44. The Missouri Breaks (1976)



Leonard Maltin's Rating : BOMB
Should be :

IMDB Rating : 6.5

Rotten Tomatoes Rating : 83%

Rotten Tomatoes Synopsis : THE MISSOURI BREAKS is another vivid anti-western from Penn. Like LITTLE BIG MAN, this film takes a hard look at what life was like in the wild West, keeping the characters real and the story intense. Marlon Brando gives an unnerving performance as the insane bounty hunter, and Nicholson is sympathetic as the young but wearied cattle rustler who is in love with his enemy's daughter. The production overcame many difficulties with weather and locations to create an entertaining Hollywood epic.

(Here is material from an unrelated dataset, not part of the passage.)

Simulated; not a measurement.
{"formula": "Mg2Zr3NiIr2Al", "space_group": "Amm2", "property": "Bader charges", "method": {"name": "r²SCAN, with Bader's analysis of the density", "program": "our DFT code", "known_error": "In our tests on over 100 crystals, our DFT code's and VASP's mean charges of an element differed by 0.01 e in the median, and by about 0.3 e at most, in perchlorates, where our DFT code's match a calculation with all the electrons."}, "notes": ["A Bader charge is not an oxidation state: in a salt it's usually smaller, and in an alloy it also counts how the atoms share the space.", "Our own script averages the atoms' charges, and gives any maximum of the density on a bond between two like atoms of a non-metal or metalloid to those atoms.", "Electrons between the atoms, as in an electride, count as an atom's unless the density has a maximum there.", "The values leave out spin–orbit coupling."], "structure": {"cell": {"a": 3.464, "b": 12.599, "c": 7.294}, "sites": [["Mg", "4d", 0, 0.1208, 0], ["Zr", "2b", 0.5, 0, 0.303], ["Zr", "4e", 0.5, 0.2013, 0.6684], ["Ni", "2b", 0.5, 0, 0.8458], ["Ir", "4d", 0, 0.1651, 0.379], ["Al", "2a", 0, 0, 0.6268]], "relaxed_in": "r²SCAN", "starting_structure": "a calculated one from the Open Quantum Materials Database"}, "values": {"mean_charges_e": {"Mg": 1.5, "Zr": 1.5, "Ni": -3.0, "Ir": -2.9, "Al": 1.31}, "mean_basin_volumes_Å3": {"Mg": 6.1, "Zr": 15.1, "Ni": 29.7, "Ir": 31.2, "Al": 9.5}}, "ground_state": {"method": "r²SCAN", "program": "our DFT code", "energy_above_hull_meV_per_atom": 39, "magnetic_order": "none"}, "run_times": {"this_property": ["Our DFT code, r²SCAN single point with Bader charges (9 atoms, 576 k-points): 53 s on 4 vCPUs (AMD EPYC)."]}}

Leonard says in his review : "Jumbled, excessively violent. pseudo-event; a great director's worst film and one of the worst 'big' movies ever made."

This is a movie that I have always loved. I would have enjoyed this movie just to see Brando and Nicholson work together, even if the movie was no good, but I think that this is an under appreciated masterpiece.

Before Unforgiven, this great movie pointed out what the West was really like. This movie takes things to a different level as Penn tries to debunk the Western myths. But it is Brando who really owns this movie. He was a loose cannon, but I think the results that sprang from the chaos on the set  and on to the screen are wonderful.

The Harvard Film Archive at a recent showing had this synopsis : "Featuring the incredible pairing of Jack Nicholson as a feckless cattle thief and Marlon Brando as the Irish 'regulator' hired to hunt him down, The Missouri Breaks is a rollicking and highly unusual Western that, in typical Penn fashion, strains the boundaries of the genre. Penn's empowerment of performers is taken to a wonderful furthest extreme by the subversive presence of Brando's cross-dressing and unpredictable assassin, who effectively turns codes of masculinity and narrative continuity upon their heads. Once dismissed as an 'oddity' in Penn's career, The Missouri Breaks has been reevaluated as one of the more ambitious and original Westerns of its time, placing it in the company of Peter Fonda's The Hired Hand and Monte Hellman's The Shooting."

A revisionist review of a revisionist Western. I think that this is a movie that is going to become very popular in the next couple of decades.